In an earlier post we established a relationship between the likelihood of winning a point and the likelihood of winning a game. We can now build on that. Instead of asking for the winning percentage of each point we can ask a simpler question: what percentage of games does one need to win? From there we can translate back to the percentage of points one needs to win.

In order to win 6-0 6-0, the player needs to win 12 games in a row. Say we want 80% confidence that we indeed win 6-0 6-0. So the equation is $y^{12}=80\%$ or $y=0.8^{1/12}$ which yields $y=0.982$. Therefore, the player needs a $98.2\%$ game winning percentage.

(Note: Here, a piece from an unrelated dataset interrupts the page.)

Computed values

With r²SCAN, we obtain for cobalt-site arsenic (As_Co) in L10 CoPt (1 in 16) (remark: doubtful: the cells may be in different spin or electronic states, so their differences needn't come from the stated change) an electronic density of states near the Fermi level (within about 0.4 eV) of 0.735 states/eV per atom and a degree of spin polarisation around E_F of -60.99 %. Calculations on Zn substituting for Co in ScNbCo4 in F-43m (1 in 16) with r²SCAN+rVV10 yield an electronic density of states near the Fermi level (within about 0.4 eV) of 1.188 states/eV per atom. With LDA, we obtain for the (11-20) surface of ZnAlAsS in #160 (9.8 Å film) (remark: doubtful: it includes the strain energy of another functional's geometry) a γ_surf of 0.71 J m-2. Calculations on neutral antisite arsenic on the indium sublattice (As_In) (site 2 of 4) in In2Ga2PAs3 in #6 (32-atom cell) with r²SCAN yield a mean radial displacement of the defect's first coordination shell (positive outward) of -0.013 Å and a maximum host-atom displacement of 0.068 Å. With HSE12s, we obtain for a neutral gold interstitial (Au_i) in Au12AgZn3 in #123 (32-atom cell) (remark: doubtful) an electronic density of states near the Fermi level (within about 0.4 eV) of 0.213 states/eV per atom. With HSE, we obtain for Cu2ZnI4 in #111 a calculated largest energy gap near the Fermi level of 2.755 eV and a calculated energy gap between occupied and unoccupied states of 2.755 eV. As measured, Cu2ZnI4 (I-42m) has a band gap of 3.1 eV (film, optical absorption). Calculations on MnFeCo4Ni4 in Pmm2 with HSE (remark: doubtful: it relaxed to a cell whose proportions differ from the given one's by over 8%) yield a mean atomic volume of 12.0 Å³ per atom. Calculations on copper metasilicate in #11 with HSE (remark: not the ground state; doubtful) yield a calculated largest energy gap near the Fermi level of 3.850 eV. Measurements on CuSiO3 (dehydrated dioptase, R-3) find a band gap of 3.52 eV (powder, 300 K, UV-VIS reflectance). With GGA-PBEsol, we obtain for the (100) surface of CsKPdH4 in #119 (15.2 Å film) a γ_surf of 0.14 J m-2. With GGA-PBEsol, we obtain for a neutral Au vacancy (8-fold site) in BaAu3Si in C2/m (30-atom cell) an electronic density of states near the Fermi level (within about 0.4 eV) of 0.371 states/eV per atom. With r²SCAN, we obtain for ruthenium-site antimony (Sb_Ru) in BaSrRu2O6 in #121 (1 in 6) an electronic density of states near the Fermi level (within about 0.4 eV) of 0.261 states/eV per atom, a degree of spin polarisation around E_F of -69.98 %, a net spin magnetic moment per cell of 9.003 μ_B and a maximum local spin moment of 1.212 μ_B. Calculations on K substituting for Ca in CaCu2O3 in Pmmn (1 in 8) with LDA (remark: doubtful: it includes the strain energy of another functional's geometry) yield a substitution energy E_sub of 3.60 eV. With LDA, we obtain for iridium-site palladium (Pd_Ir) in Y3Ir2RhZn3 in #189 (8.33% Pd) an electronic density of states near the Fermi level (within about 0.4 eV) of 0.497 states/eV per atom. With HSEsol, we obtain for a neutral scandium-site vacancy (V_Sc) (13-fold site) in Sc3Co2Ga in #123 (24-atom cell) an electronic density of states near the Fermi level (within about 0.4 eV) of 0.342 states/eV per atom, a degree of spin polarisation around E_F of 29.59 % and a maximum local spin moment of 1.458 μ_B. Calculations on Mo substituting for Fe in FeAl3Si2 in Pbcn (1 in 4) with r²SCAN yield an a of 6.139 Å, a cell length b of 6.144 Å, a cell length c of 9.435 Å, a ⟨d⟩ from the doped site to its 10 NNs of 2.553 Å and a volume change per atom of 4.281 %. Calculations on Ir2Ni3Pt9Ag2 in I4/mmm with PBEsol+DMFT yield a long-time d-shell moment in the paramagnet (maximum over sites) of 0.582 μ_B, a largest instantaneous d-electron local moment of 1.051 μ_B and a ratio of the quasiparticle effective mass to the band mass of 1.504. Calculations on MnAl6Si2 in #189 with SevenNet-0 (machine-learned potential) yield an elastic stiffness c44 of 17.13 GPa, an isotropic Poisson ratio (VRH) of 0.405, an aggregate compressional wave velocity V_P of 5.362 km/s, an aggregate shear-wave velocity V_S of 2.147 km/s and a Debye temperature from elastic wave velocities of 290.5 K. With rVV10, we obtain for U2S3OCl4 in R3m a mean atomic volume of 25.8 Å³ per atom. Calculations on Sn2PtSe6 in #148 with LDA yield a hole eff. mass (directional harmonic avg.) of 0.301 m₀. Calculations on the (11-20) surface of Ta2NbWC3 in #160 (6.2 Å film) with GGA-PBEsol yield a calculated band gap of 0.00 eV. With r²SCAN, we obtain for Pt substituting for Ni in Hf2NiAsP in P63/mmc (1 in 6) an a of 3.799 Å, a cell length c of 13.22 Å, a ⟨d⟩ from the doped site to its 3 NNs of 2.309 Å and a volume change per atom of 1.742 %. Calculations on Se substituting for As in SC16 GaAs in Pa-3 (1 in 16) with HSE (remark: doubtful: it includes the strain energy of another functional's geometry) yield a substitution energy E_sub of 0.22 eV. With HSE, we obtain for Fe5Ni6Ge in #71 a calculated band gap of 0.00 eV. Calculations on CdHgS2 in #122 with PET-OMat-S (machine-learned potential) yield a formation energy from the elements of -0.38 eV/atom.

What does this mean with regard to the point winning percentage? Let us go back to the formula we have established:

$P_{wingame}(x) = x^{4} + 4\cdot x^{4}\cdot(1-x) + 10\cdot x^{4}\cdot(1-x)^{2} + (20\cdot x^{3}\cdot(1-x)^{3})\cdot(\frac{x^2}{2\cdot x^2-2\cdot x + 1})$

We are looking for a $98.2%$ game winning percentage, so the equation is:

$98.2\%= x^{4} + 4\cdot x^{4}\cdot(1-x) + 10\cdot x^{4}\cdot(1-x)^{2} + (20\cdot x^{3}\cdot(1-x)^{3})\cdot(\frac{x^2}{2\cdot x^2-2\cdot x + 1})$

A solver like Wolfram Alpha easily outputs the solution: $x=81\%$ (rounded).

This is quite surprising: In order to win 6-0 6-0 (with 80% confidence), it is sufficient to win roughly 4 out of 5 points!